> **DIRECTIONS**: According to the passage on the 7 1/2% Senior Notes, below what amount must the Company's consolidated tangible net worth fall for two consecutive fiscal quarters before California Lyon has to make an offer to purchase up to 10% of the notes originally issued? Please give the dollar figure.

Upon a change of control as described in the 7 1/2% Senior Notes Indenture, California Lyon may be required to offer to purchase the notes at a purchase price equal to 101% of the principal amount, plus accrued and unpaid interest, if any.

 

If the Company’s consolidated tangible net worth falls below $75.0 million for any two consecutive fiscal quarters, California Lyon will be required to make an offer to purchase up to 10% of the notes originally issued at a purchase price equal to 100% of the principal amount, plus accrued and unpaid interest, if any.

 

California Lyon is 100% owned by Delaware Lyon. Each subsidiary guarantor is 100% owned by California Lyon or Delaware Lyon. All guarantees are full and unconditional and all guarantees are joint and several. There are no significant restrictions on the ability of Delaware Lyon or any guarantor to obtain funds from subsidiaries by dividend or loan.

> **DATA SHOWN**:
At the PBEsol level, Fe2Pd6Cu(010) surface [Fmmm] (film thickness 10.9 Å) shows a surface energy γ of 1.7 J/m^2.
At the r2SCAN level, Ir substituting for Sn (IrSn) in stannite Cu2CdSnSe4 (substituted fraction x = 1/4) shows a unit-cell edge length a of 5.837 Å, a c-axis lattice parameter of 11.32 Å, an avg. dopant–NN distance (4 neighbors) of 2.387 Å and a relative variation of the volume per atom of -1.987 %.
According to r2SCAN, V8W5 [R-3m] has a density of states N(E) averaged over approximately EF ± 0.4 eV of 0.811 states/eV per atom.
According to SevenNet-l3i5 (machine-learned potential), Sb substituting for Se (SbSe) in ordered Mg0.25Zn0.75Se [P-43m] (substituted fraction x = 1/16) has a substitution energy of 2.1 eV.
In the lab, Ag (Fm-3m) shows a mean surface energy of 1.14 J/m² (crystal-vapor). According to EAM (force field), 4H hexagonal Ag(10-11) surface (film thickness 6.6 Å) has a surface energy γ of 0.7 J/m^2.
At the HSE06+D3 level, V2Se5 [Pmmn] shows a unit-cell edge length a of 4.463 Å, a cell length b of 14.50 Å, a mass density of 4.010 g/cm3, a ⟨dNN⟩ of 2.241 Å and an avg. distance from V to its 5 NNs of 2.378 Å.
At the r2SCAN+rVV10 level, Pt3NiO8 [R-3m] shows a unit-cell edge length a of 6.069 Å, a c-axis lattice parameter of 12.78 Å, a mass density of 9.432 g/cm3, a ⟨dNN⟩ of 1.949 Å and a mean spacing of neighbouring layers of 4.261 Å.
Experimentally, BaCu2Se2 (Pnma) has an optical gap of 1.8 eV (roughly, at room temperature, by optical transmission and diffuse reflectance, on a polycrystal). According to PBEsol, the (11-20) surface of BaCu2Se2 [P-3m1] (8.3 Å film) has a calculated Eg of 0.9 eV.
According to SevenNet-0 (machine-learned potential), Y3MnAl3Ge2 [P-62m] has a shear modulus (VRH average) of 28.28 GPa, an isotropic Young's modulus in the Voigt–Reuss–Hill (VRH) scheme of 75.59 GPa, a single-crystal elastic constant C11 of 102.9 GPa, a single-crystal elastic constant C12 of 59.42 GPa, a single-crystal elastic constant C13 of 61.03 GPa and a single-crystal elastic constant C33 of 129.4 GPa.
At the HSE06 level, Ta4RhGa [I422] shows a density of states N(E) averaged over approximately EF ± 0.4 eV of 0.704 states/eV per atom.
According to r2SCAN, Mo substituting for Cd (MoCd) in cinnabar-phase CdTe (substituted fraction x = 1/12) has a unit-cell edge length a of 4.433 Å, a c-axis lattice parameter of 10.53 Å, an avg. dopant–NN distance (4 neighbors) of 2.868 Å and a relative variation of the volume per atom of -4.601 %.
At the r2SCAN+rVV10 level, Ge substituting for S (GeS) in galena (PbS) (substituted fraction x = 1/16) (remark: doubtful: the moment doesn't fit the electron count, so bands are partly filled on this k-mesh) shows a net spin magnetisation per cell of 1.016 μ_B and a largest atomic spin magnetic moment of 0.325 μ_B.
According to vdW-DF3-opt1, the (110) surface of TaNbW2 [P4/mmm] (4.5 Å film) has a work function of 4.7 eV.
At the HSE06 level, V2Ni3(001) surface [Cmcm] (film thickness 8.2 Å) shows a density of states N(E) averaged over approximately EF ± 0.2 eV of 0.392 states/eV per atom, a spin polarization P close to the Fermi level of 0.61 % and a largest atomic spin magnetic moment of 1.960 μ_B.
According to LDA, ordered Mg0.5Cd0.25Hg0.25Se(11-20) surface [P3m1] (film thickness 4.3 Å) (remark: doubtful: it includes the strain energy of another functional's geometry) has a surface energy γ of 0.4 J/m^2.
At the r2SCAN+D3(BJ)-ATM level, the (11-20) surface of MgCu2Se2 [R-3m] (7.8 Å film) shows an IP of 5.0 eV.
According to PBEsol, V3Mo2Rh [P4/mmm] has an enthalpy of formation of -0.2 eV per atom.
According to r2SCAN+rVV10, Bi substituting for Se (BiSe) (site 4 of 6) in ordered Sn0.5Ge0.5Se0.75Te0.25 [Pm] (substituted fraction x = 1/12) has a substitution energy of 1.9 eV.
According to SCAN+rVV10, Ta2RuNiSi2(11-20) surface [R3m] (film thickness 4.1 Å) (remark: doubtful: the gap is so narrow that the bands may be crossed or inverted) has a calculated minimum direct energy gap of 0.082 eV.
According to HSE06, Cd substituting for Sn (CdSn) in Zr6AuSn [Pm-3] (substituted fraction x = 1/4) has a density of states N(E) averaged over approximately EF ± 0.4 eV of 0.665 states/eV per atom.
According to mBEEF, Mo substituting for Ru (MoRu) in Ta2RuPt [I4/mmm] (substituted fraction x = 1/8) (remark: doubtful: it includes the strain energy of another functional's geometry) has a substitution energy of 1.2 eV.
At the r2SCAN+rVV10 level, the (110) surface of Co3CuAl2 [P4mm] (7.9 Å film) shows a density of states N(E) averaged over approximately EF ± 0.2 eV of 0.661 states/eV per atom, a spin polarization P close to the Fermi level of -52.92 % and a largest atomic spin magnetic moment of 1.836 μ_B.
At the r2SCAN-L level, SrY2Sn9 [P4/mmm] shows a density of states N(E) averaged over approximately EF ± 0.4 eV of 0.484 states/eV per atom.
According to N12, Mn6Pt2PdNi [P4mm] (remark: doubtful) has a magnetic moment per atom of 1.7 Bohr magnetons per atom.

> **RESULT FOR THIS EXERCISE**: $75.0 million